Before I decided to become a coach and skills developer I spent the early part of my career in the systems world. Not computers and software systems, but people and process systems. These are the structures that make up the formal and informal channels of tasks and people working together in every organisation.

Although I spent a lot of time looking at the systems themselves, I soon realised that the ‘people part’ was the critical difference between an efficient and effect system and one that is neither.

I am still a qualified systems auditor and my work invariably crosses over when I am coaching and training individuals who are frustrated with the perception that they cannot make positive changes in their workplace.

Every organisation operates under a system of some sorts, ranging from simple to sophisticated. As organisations grow, processes and paperwork invariably become more complex. If organisations aren’t careful their systems can end up looking like a shanty town, a labyrinthine of actions and information rather than nice neat housing estates well planned and functional.

Have you ever heard the phrase “this is the way we’ve always done it?”

People often feel comfortable with familiar tasks and change can be traumatic for them. New employees can be seen as trouble makers if they suggest new ways and challenge the status quo.

We don’t always feel like we can challenge the norm or make it our own.

One organisation I worked with had a complex and bureaucratic client on-boarding system. The team felt hampered because every small change had to be checked and rechecked at different levels of the organisation before being signed off by the Executive Director.

When I got to the crux of the matter it transpired that some time ago a team member accepted a client that did not meet the criteria submitting a request that was wrong and the company lost money. Rather than going the root cause, everyone, including potential clients were being punished by a long on-boarding cycle.

Here are some tips to making sure your system is a living, contributing part of your organisation.

  1. When you are small keep the systems as nimble and flexible as possible. Cut the paperwork to a minimum and communicate often. Empower your team to make decisions and multitask.

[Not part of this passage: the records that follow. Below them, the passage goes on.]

DFT results

At the PET-OMAD-S+D3(BJ) (machine-learned potential) level, CdMgS₃Zn (P3m1) shows a softest optical mode frequency at q = 0 (negative if unstable) of 27.95 cm^-1.
According to DFT (PBE), AlBN₂ (P3m1) (at 5 GPa) has a softest optical mode frequency at q = 0 (negative if unstable) of 158.6 cm^-1 and a mean clamped-ion dielectric constant of 4.798.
DFT results

rev-vdW-DF2//r2SCAN+rVV10 run on bare Ru(0001), reaction Hf(NEtMe)4 → C12H31HfN4* + H* (by C-H scission; Hf(NEtMe)4 = tetrakis(ethylmethylamido)hafnium), 1.01 nm² cell (remark: not checked against measurements) finished: reaction energy (from the separated reactants to the adsorbed products) = -3.60 eV
rev-vdW-DF2 run on decomposition of surface-bound CHCHCHCH to surface-bound CHCHCHC and hydrogen adatom on Mo(110) (remark: not checked against measurements) finished: reaction energy (each species adsorbed separately) = -0.36 eV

DFT results

AgInTe2 (P21) was studied in DFT (PBEsol), where its E − E(Pna21 ordering) equals 27.88 meV per atom.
Computed values

| formula | system | functional | remark | stepwise reaction energy per added molecule for a coverage increase from 0 to 0.9 molecules/nm² [eV] | stepwise reaction energy per added molecule for a coverage increase from 0.9 to 1.8 molecules/nm² [eV] | stepwise reaction energy per added molecule for a coverage increase from 1.8 to 2.7 molecules/nm² [eV] | stepwise reaction energy per added molecule for a coverage increase from 2.7 to 3.6 molecules/nm² [eV] | stepwise reaction energy per added molecule for a coverage increase from 3.6 to 4.5 molecules/nm² [eV] |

  2. As companies grow, business owners can often hold onto the reins well beyond practical means and this can stifle innovation and trust. Give people parameters to work within and the power to make decisions. If something goes wrong (and it will) use it a learning opportunity not an impunity opportunity.

  3. Education and knowledge is key. People need to know why they are doing a task in a particular way and the desired outcome. It enables employees to concentrate on the most important elements and allows them to innovate if there is a more efficient or effective method available. It also lets them make their own decisions about what’s important so customer satisfaction can be maximised.

  4. Build systems that are client friendly not just worker friendly. I get frustrated with organisations that make it hard for me to work with them. Three years ago some guy didn’t process the form right so now there are 15 checks and it takes three weeks for me to get my information. Remember why you are in business.

  5. A picture tells a thousand words. Long winded written policy and procedures are rarely read or used. Overly complex documents often lead to informal steps being added. If you can, use pictograms, flowcharts and videos to describe agreed methods and make them readily available.

Your system is a living thing. Let it change, adapt and serve you. Regularly review how you do things and try new methods constantly. Believe me, your team will love you for it.